Across the African continent, First Ladies are generally considered the ‘Mother of the Nation’, and are often expected to be unifying figures, serving the president of the nation and the voters who entrusted him the mandate to lead.

While the position of first lady is not legally or constitutionally provided for in many countries, many presidencies cater for the Office of the First Lady, through which the holder is facilitated to champion social causes.

The Organisation of African First Ladies for Development (OAFLAD), created in 2002, brings together First Ladies of Africa ‘to advocate for policies that make health services accessible and laws that boost women and youth empowerment’.

OAFLAD is currently led by First Lady of Burkina Faso, Adjoavi Sika Kabore, who is deputised by her Kenyan counterpart Margaret Kenyatta.

A first lady by definition is the wife of the head of state, and it therefore follows that most African nations led by a male president, have a first lady.

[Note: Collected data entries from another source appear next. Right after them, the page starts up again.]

First-principles data

Compound, Space group, System, Method, Remark, Effective mass of electrons [m_0]
monoclinic ZrTiCl4Br4, #3, periodic 1/1 multilayer, r2SCAN+D3(BJ), doubtful, 4.41
monoclinic Ba2SrMgSe2S2, #10, periodic 2/2 multilayer, BEEF-vdW, -, 0.47
KInO2, P63/mmc, -, LDA (VWN), -, 0.30
rhombohedral NaLiCa2Cl6, #146, periodic 1/1 multilayer, HSE06, -, 0.42
triclinic InGaV2O8, #2, periodic 2/2 multilayer, r²SCAN, -, 2.66
CsAuHgTeSe, Pmma, 2 + 2 superlattice, r²SCAN, -, 0.50
trigonal Bi2Se2ICl, #156, periodic 1/1 multilayer, GLLB-SC, -, 0.41
orthorhombic BeMgCdSSe2, #31, periodic 2/2 multilayer, r²SCAN, -, 0.22
BaCaO4, Cmme, 2 + 2 superlattice, r²SCAN, -, 0.69
rhombohedral CsSbTe2, #160, -, GGA-PBEsol, -, 0.14
AlInSe2, Pmmn, 2 + 2 superlattice, HSE06, doubtful, 0.15
monoclinic Y2TaNbO8, #13, periodic 2/2 multilayer, GGA-PBEsol, -, 2.13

In this article, we will share updates from the continent’s First Ladies as they take on different roles to complement their government’s policies.

Zambian official fired for disrespecting First Lady

A mayor in Zambia has been relieved of his position in the ruling Patriotic Front (PF) party, after he reportedly refused to greet the country’s First Lady.

The state-owned Daily Mail newspaper reported that Kitwe mayor Christopher Kang’ombe was suspended from the party last week and has now been stripped of his position as the PF’s vice-chairman in the Copperbelt Province.

Kang’ombe is accused of gross indiscipline that includes failing to line up to greet Esther Lungu when she recently visited the area, and refusing to be introduced at a public event attended by the First Lady.

‘‘During the visit of the First Lady, Kang’ombe was offered a back seat which he refused…After the church service, he refused to line up and greet the First Lady,’‘ reads part of his suspension letter, according to the Daily Mail.

“When the First Lady’s official envoy started off, he pulled away from the convoy and instead drove away,” it adds.

Kang’ombe however still retains his mayoral post.